• [Problem details]:
According to the message about fixes for GCC 4.8 and above, to which file does the writer think CRYPTOPP_NO_UNALIGNED_DATA_ACCESS should be added?

• [Quoted passage]:
══════════════════════════════
Re: Fixes for GCC 4.8 and above with -O3

Jeffrey Walton Mon, 13 Jul 2015 05:03:42 -0700

>     template <class T, bool STRICT>
>        inline unsigned int GetAlignmentOf(T *dummy=NULL)


It might even be better to have two sets of functions:

    // Retrieve the un-doctored requirement
    unsigned int GetStrictAlignmentOf(...)

    // Retrieve doctored requirement, influenced by 
CRYPTOPP_ALLOW_UNALIGNED_ACCESS
    unsigned int GetEffectiveAlignmentOf(...)

*****

I also think we should add CRYPTOPP_NO_UNALIGNED_DATA_ACCESS to config.h, 
enable it by default, and guard it with 
CRYPTOPP_MAINTAIN_BACKWARDS_COMPATIBILITY. That is, if 
CRYPTOPP_MAINTAIN_BACKWARDS_COMPATIBILITY is defined, then don't use 
CRYPTOPP_NO_UNALIGNED_DATA_ACCESS.

Otherwise, we are enabling undefined behavior by default. I think that's a 
bad choice.

Jeff

On Monday, July 13, 2015 at 3:29:30 AM UTC-4, Jeffrey Walton wrote:
>
> OK, so I had more time to look at the issue mentioned by Uri.
>
> Below and attached is the patch I am proposing that fixes the issue by 
> removing some of the undefined behavior that caused the problem.
══════════════════════════════
• [Dataset records]:
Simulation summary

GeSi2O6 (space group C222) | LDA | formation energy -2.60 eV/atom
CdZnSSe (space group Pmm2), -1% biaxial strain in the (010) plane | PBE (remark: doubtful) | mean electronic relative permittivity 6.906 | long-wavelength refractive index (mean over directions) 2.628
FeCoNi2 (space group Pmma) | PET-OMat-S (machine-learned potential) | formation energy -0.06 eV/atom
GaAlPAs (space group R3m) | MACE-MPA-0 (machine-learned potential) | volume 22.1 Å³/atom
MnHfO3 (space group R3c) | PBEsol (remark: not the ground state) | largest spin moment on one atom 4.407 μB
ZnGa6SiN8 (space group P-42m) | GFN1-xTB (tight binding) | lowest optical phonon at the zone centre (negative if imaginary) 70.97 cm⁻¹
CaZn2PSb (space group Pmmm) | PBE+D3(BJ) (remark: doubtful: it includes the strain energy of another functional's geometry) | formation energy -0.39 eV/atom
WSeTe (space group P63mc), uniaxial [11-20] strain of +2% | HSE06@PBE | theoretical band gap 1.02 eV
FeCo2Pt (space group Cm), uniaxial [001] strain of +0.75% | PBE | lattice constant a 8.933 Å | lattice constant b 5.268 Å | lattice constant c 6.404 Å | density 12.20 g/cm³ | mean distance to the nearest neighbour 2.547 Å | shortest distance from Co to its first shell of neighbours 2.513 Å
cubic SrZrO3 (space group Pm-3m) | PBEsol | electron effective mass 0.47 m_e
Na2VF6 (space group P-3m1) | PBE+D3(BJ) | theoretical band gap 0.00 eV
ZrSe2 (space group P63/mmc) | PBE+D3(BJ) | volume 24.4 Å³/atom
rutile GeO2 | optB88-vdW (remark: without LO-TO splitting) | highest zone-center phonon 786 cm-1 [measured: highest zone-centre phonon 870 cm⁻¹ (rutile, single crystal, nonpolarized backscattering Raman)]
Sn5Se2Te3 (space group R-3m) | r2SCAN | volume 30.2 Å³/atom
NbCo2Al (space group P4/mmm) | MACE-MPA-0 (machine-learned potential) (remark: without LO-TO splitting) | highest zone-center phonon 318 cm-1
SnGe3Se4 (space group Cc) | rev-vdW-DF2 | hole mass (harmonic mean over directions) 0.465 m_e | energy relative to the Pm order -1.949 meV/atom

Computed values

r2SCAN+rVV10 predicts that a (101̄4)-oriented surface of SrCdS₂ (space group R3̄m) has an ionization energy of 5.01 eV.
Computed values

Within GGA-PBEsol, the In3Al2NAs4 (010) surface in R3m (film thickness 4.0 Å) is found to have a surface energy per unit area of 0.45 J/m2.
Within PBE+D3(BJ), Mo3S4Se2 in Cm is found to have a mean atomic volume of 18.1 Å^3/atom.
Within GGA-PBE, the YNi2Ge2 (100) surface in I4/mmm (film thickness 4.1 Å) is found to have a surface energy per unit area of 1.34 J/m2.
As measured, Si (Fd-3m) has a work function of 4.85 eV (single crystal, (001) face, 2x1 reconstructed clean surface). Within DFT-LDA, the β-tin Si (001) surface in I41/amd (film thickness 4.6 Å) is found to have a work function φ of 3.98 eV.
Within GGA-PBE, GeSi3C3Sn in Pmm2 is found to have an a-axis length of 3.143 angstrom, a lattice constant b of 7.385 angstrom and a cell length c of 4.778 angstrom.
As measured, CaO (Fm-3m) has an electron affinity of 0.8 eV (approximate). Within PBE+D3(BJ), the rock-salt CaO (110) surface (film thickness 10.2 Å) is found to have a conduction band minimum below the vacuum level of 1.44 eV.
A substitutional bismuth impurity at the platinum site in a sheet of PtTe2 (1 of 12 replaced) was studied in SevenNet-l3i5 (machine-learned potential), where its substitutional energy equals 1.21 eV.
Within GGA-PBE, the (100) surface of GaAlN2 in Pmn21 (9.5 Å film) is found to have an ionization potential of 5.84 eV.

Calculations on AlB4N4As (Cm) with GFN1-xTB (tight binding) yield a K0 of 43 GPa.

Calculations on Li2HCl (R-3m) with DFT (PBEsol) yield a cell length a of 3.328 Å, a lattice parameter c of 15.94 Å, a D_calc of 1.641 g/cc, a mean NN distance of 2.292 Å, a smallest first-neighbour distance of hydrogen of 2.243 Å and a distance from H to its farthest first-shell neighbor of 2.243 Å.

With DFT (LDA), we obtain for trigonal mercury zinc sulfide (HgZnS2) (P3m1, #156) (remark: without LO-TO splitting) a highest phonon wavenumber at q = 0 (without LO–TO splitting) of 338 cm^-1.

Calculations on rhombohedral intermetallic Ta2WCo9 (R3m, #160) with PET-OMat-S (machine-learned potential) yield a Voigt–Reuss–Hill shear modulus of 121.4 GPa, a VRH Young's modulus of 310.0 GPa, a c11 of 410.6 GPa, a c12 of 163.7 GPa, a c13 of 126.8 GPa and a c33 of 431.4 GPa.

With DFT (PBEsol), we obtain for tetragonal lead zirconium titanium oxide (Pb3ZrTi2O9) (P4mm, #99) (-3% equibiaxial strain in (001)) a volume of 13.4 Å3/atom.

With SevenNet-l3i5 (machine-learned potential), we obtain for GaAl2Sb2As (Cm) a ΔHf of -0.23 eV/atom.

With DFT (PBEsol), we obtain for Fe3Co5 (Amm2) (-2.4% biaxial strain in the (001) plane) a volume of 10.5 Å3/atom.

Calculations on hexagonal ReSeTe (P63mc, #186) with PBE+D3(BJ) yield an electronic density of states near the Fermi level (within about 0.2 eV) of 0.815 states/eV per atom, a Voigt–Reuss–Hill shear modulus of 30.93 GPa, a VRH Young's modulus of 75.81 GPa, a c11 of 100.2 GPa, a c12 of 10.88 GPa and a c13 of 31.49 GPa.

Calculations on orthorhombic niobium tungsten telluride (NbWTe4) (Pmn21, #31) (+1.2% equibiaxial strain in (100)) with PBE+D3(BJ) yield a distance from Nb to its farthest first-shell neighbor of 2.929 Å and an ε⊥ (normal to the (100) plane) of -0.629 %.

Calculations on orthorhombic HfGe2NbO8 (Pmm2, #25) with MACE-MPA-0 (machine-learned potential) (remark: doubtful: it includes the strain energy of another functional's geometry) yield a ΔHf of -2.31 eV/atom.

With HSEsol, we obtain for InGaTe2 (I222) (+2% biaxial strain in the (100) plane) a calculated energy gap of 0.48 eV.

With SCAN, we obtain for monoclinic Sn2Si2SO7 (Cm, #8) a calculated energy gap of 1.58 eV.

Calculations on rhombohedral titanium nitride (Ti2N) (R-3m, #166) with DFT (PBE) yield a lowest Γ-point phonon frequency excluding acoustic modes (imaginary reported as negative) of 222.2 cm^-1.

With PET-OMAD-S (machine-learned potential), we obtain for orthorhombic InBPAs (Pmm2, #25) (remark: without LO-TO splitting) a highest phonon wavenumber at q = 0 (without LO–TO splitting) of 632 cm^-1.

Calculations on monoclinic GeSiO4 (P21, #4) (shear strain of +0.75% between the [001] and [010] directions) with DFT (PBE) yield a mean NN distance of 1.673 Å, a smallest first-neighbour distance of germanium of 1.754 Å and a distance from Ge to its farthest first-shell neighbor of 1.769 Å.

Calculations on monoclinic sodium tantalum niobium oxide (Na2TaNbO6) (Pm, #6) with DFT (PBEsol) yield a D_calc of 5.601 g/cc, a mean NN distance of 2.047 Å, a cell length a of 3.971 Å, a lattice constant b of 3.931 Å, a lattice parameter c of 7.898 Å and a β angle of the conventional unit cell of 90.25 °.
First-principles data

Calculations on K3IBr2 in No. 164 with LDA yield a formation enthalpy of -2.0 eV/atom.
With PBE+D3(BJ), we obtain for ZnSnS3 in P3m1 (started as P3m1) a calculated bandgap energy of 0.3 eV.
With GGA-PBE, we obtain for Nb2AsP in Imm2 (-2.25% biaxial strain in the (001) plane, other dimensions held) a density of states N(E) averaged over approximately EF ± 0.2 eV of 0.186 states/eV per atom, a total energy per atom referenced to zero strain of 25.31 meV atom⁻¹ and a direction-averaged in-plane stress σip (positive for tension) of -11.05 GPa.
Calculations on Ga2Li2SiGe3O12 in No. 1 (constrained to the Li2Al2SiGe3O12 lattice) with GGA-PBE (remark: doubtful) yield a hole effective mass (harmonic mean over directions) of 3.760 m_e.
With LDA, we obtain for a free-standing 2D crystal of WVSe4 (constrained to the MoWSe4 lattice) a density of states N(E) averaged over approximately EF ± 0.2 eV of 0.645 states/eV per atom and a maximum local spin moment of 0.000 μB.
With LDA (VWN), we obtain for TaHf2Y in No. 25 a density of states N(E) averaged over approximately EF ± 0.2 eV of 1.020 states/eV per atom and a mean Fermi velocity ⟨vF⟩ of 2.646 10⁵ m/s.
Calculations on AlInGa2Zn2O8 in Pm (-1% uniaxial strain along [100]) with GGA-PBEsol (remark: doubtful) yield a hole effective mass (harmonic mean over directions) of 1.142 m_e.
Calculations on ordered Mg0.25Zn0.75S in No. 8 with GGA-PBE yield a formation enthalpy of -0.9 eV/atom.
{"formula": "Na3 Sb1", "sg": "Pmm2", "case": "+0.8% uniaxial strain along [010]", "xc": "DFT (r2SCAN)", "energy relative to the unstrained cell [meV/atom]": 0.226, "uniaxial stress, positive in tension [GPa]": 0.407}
══════════════════════════════
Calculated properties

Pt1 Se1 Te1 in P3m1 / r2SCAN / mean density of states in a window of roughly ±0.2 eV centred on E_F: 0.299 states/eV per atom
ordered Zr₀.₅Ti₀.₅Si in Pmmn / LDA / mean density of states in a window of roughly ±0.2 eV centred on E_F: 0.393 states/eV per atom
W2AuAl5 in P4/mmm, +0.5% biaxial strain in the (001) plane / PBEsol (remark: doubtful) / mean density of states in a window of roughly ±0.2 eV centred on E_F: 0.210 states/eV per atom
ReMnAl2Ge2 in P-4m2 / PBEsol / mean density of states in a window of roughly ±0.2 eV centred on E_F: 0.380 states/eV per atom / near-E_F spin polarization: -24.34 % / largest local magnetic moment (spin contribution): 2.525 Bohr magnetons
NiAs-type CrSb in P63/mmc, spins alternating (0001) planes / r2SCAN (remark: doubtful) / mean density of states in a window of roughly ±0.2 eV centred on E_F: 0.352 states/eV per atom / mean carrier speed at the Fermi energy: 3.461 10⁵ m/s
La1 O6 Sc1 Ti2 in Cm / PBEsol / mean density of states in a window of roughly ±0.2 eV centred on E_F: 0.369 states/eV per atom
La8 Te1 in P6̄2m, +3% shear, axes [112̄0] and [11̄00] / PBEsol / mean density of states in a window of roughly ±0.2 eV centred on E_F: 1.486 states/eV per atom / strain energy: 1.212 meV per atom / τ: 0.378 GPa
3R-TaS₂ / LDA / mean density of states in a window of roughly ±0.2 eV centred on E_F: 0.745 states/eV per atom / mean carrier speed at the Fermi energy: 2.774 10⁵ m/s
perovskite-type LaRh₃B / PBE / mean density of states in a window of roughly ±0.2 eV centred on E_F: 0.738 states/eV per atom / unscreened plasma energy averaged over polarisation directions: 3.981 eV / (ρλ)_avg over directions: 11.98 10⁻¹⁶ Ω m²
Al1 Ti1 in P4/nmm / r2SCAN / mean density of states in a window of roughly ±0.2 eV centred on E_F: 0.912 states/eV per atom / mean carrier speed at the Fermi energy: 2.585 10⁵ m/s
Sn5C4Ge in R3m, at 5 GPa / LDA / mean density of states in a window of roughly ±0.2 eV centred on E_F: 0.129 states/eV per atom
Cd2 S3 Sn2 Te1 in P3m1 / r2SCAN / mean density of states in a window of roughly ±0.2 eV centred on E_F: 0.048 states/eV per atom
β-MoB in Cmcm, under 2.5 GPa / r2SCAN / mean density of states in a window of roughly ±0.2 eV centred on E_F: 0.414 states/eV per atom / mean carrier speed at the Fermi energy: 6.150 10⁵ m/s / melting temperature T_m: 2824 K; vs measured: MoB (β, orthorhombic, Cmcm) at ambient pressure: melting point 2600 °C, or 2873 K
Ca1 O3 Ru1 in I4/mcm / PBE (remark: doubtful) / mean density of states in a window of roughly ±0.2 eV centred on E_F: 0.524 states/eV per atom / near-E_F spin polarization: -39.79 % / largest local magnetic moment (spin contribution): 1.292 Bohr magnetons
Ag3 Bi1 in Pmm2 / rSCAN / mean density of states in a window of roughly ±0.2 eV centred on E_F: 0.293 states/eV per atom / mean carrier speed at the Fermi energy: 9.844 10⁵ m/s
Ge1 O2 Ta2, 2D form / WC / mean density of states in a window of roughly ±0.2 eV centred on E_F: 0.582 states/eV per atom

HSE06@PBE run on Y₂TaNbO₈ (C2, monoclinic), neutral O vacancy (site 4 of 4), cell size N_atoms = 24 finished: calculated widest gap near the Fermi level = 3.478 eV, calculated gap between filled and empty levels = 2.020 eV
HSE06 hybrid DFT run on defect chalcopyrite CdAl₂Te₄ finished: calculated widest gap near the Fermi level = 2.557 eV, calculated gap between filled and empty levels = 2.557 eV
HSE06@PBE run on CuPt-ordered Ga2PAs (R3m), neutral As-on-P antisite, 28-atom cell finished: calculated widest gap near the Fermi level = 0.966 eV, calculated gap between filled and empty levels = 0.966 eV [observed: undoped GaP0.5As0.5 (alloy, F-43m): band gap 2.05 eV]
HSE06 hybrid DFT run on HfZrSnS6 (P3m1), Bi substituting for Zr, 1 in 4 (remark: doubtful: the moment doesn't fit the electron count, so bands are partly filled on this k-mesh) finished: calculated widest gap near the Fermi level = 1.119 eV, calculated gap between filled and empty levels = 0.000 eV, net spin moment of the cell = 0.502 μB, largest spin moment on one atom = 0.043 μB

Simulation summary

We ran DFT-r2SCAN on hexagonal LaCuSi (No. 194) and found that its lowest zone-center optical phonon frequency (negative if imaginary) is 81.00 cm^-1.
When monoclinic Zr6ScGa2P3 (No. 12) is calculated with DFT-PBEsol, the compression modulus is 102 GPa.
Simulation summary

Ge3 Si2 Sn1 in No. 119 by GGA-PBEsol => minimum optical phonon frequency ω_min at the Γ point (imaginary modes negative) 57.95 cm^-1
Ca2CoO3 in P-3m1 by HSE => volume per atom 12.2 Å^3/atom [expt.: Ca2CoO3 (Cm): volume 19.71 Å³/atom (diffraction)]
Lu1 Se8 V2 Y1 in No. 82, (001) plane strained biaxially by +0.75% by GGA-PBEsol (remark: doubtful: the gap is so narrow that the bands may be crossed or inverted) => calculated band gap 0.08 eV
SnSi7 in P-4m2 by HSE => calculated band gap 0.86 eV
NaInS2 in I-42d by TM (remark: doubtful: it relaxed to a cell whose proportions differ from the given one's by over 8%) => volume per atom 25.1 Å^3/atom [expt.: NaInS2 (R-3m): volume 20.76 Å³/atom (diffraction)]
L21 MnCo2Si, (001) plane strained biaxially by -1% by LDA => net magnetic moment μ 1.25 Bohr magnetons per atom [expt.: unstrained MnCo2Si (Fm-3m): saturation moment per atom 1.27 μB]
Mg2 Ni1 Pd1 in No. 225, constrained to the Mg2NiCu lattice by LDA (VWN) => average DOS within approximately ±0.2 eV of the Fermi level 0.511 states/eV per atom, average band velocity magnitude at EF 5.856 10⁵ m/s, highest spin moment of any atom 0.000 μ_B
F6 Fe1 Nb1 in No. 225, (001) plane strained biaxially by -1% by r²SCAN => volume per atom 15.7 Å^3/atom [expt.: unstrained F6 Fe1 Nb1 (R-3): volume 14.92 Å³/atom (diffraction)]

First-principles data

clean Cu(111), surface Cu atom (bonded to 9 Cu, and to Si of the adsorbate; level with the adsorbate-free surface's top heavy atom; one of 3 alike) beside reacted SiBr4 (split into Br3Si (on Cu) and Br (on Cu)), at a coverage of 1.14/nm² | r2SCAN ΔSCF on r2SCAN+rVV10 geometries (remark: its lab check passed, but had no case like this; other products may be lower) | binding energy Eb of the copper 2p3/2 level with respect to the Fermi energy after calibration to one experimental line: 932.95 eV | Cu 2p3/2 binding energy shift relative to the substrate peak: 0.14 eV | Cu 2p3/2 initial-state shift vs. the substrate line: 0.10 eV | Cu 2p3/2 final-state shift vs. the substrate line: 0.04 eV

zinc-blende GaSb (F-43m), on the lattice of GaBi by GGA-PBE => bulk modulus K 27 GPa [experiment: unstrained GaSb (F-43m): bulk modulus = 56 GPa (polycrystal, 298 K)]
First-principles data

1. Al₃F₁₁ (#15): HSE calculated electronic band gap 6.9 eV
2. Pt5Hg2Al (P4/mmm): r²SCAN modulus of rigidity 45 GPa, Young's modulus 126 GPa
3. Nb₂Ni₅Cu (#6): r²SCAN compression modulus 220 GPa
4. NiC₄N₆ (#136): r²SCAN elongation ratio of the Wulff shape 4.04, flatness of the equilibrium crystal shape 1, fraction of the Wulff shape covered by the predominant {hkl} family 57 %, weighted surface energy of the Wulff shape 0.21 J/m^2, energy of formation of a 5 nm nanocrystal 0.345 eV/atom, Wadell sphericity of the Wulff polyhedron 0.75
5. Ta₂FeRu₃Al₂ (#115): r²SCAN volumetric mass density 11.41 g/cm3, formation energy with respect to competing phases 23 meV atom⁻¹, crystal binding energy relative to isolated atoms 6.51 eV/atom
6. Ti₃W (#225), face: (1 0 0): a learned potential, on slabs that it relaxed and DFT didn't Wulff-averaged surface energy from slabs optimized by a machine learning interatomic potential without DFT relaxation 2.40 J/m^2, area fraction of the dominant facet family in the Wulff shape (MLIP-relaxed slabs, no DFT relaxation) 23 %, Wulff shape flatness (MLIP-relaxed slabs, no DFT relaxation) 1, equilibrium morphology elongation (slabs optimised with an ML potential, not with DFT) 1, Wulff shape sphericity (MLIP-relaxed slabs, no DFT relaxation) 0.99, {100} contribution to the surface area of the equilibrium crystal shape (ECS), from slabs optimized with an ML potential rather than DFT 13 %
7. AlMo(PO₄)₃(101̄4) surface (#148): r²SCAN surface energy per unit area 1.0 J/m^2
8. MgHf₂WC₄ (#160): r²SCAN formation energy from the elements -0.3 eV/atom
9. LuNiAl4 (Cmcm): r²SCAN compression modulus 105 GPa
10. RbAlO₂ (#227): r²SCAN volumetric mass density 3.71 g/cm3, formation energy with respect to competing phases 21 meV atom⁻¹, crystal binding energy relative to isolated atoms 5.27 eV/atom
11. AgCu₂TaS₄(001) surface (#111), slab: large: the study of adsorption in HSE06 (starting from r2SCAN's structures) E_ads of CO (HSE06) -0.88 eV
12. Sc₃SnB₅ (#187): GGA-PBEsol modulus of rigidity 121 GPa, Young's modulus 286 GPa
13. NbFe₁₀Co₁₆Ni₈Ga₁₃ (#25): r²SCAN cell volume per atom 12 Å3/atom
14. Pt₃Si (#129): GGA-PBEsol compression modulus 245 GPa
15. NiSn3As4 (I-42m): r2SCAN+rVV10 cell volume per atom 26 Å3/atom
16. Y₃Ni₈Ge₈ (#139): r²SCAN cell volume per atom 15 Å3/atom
══════════════════════════════
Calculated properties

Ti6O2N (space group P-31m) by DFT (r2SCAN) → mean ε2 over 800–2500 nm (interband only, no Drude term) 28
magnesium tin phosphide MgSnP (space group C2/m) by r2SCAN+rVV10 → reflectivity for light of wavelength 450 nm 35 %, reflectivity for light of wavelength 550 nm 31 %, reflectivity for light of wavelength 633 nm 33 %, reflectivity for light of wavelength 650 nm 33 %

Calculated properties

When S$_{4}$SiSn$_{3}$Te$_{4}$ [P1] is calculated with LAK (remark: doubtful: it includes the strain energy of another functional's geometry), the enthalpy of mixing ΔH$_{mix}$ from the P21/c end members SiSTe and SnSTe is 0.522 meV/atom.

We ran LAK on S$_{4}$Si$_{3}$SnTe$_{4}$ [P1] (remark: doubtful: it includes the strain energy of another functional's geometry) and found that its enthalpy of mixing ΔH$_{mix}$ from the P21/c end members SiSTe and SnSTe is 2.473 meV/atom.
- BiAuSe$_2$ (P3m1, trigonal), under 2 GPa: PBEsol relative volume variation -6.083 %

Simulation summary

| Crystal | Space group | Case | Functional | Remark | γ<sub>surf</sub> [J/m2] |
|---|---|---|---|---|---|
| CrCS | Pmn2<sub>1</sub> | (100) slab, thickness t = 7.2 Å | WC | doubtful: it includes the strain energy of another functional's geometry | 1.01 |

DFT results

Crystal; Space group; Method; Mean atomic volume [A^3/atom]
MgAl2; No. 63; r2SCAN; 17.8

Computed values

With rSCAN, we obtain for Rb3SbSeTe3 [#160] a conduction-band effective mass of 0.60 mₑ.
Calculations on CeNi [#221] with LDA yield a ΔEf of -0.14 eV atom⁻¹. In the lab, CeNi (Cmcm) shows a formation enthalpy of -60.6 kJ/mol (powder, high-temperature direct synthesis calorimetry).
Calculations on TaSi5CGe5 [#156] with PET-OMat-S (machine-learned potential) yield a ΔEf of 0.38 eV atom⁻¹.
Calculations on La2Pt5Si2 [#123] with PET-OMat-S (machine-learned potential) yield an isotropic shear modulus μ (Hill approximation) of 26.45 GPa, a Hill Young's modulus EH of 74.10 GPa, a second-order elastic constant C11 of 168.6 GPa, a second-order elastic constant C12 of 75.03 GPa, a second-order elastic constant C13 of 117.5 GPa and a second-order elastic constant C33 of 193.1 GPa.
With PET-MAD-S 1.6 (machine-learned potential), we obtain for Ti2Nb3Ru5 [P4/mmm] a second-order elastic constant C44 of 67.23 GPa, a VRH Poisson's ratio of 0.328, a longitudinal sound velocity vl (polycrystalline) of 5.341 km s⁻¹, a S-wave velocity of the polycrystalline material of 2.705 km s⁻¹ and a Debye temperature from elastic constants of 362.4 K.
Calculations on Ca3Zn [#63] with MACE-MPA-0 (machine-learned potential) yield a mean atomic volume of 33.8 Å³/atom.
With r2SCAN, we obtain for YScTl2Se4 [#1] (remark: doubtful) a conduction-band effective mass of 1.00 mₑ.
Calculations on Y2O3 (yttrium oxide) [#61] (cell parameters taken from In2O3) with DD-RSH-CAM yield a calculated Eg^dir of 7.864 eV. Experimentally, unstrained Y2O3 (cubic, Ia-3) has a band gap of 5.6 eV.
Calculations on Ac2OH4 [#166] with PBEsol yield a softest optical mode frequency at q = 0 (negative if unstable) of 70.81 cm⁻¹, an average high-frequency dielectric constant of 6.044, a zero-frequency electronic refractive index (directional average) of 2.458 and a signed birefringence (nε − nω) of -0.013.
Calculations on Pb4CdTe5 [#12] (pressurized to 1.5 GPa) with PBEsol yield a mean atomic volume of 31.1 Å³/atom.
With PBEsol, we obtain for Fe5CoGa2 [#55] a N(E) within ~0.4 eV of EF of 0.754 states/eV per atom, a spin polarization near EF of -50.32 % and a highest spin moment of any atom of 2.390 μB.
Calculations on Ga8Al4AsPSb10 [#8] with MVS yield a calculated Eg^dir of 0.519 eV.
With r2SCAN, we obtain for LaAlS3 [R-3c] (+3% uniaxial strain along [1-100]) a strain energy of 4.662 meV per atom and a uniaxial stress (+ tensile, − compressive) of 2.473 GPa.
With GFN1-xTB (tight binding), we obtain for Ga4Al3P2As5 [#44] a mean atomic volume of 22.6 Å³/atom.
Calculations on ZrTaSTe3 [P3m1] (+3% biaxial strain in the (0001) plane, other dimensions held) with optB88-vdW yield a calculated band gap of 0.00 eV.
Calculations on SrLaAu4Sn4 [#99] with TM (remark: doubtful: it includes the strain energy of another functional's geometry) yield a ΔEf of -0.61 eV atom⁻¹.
══════════════════════════════
• [Response for this exercise]:
config.h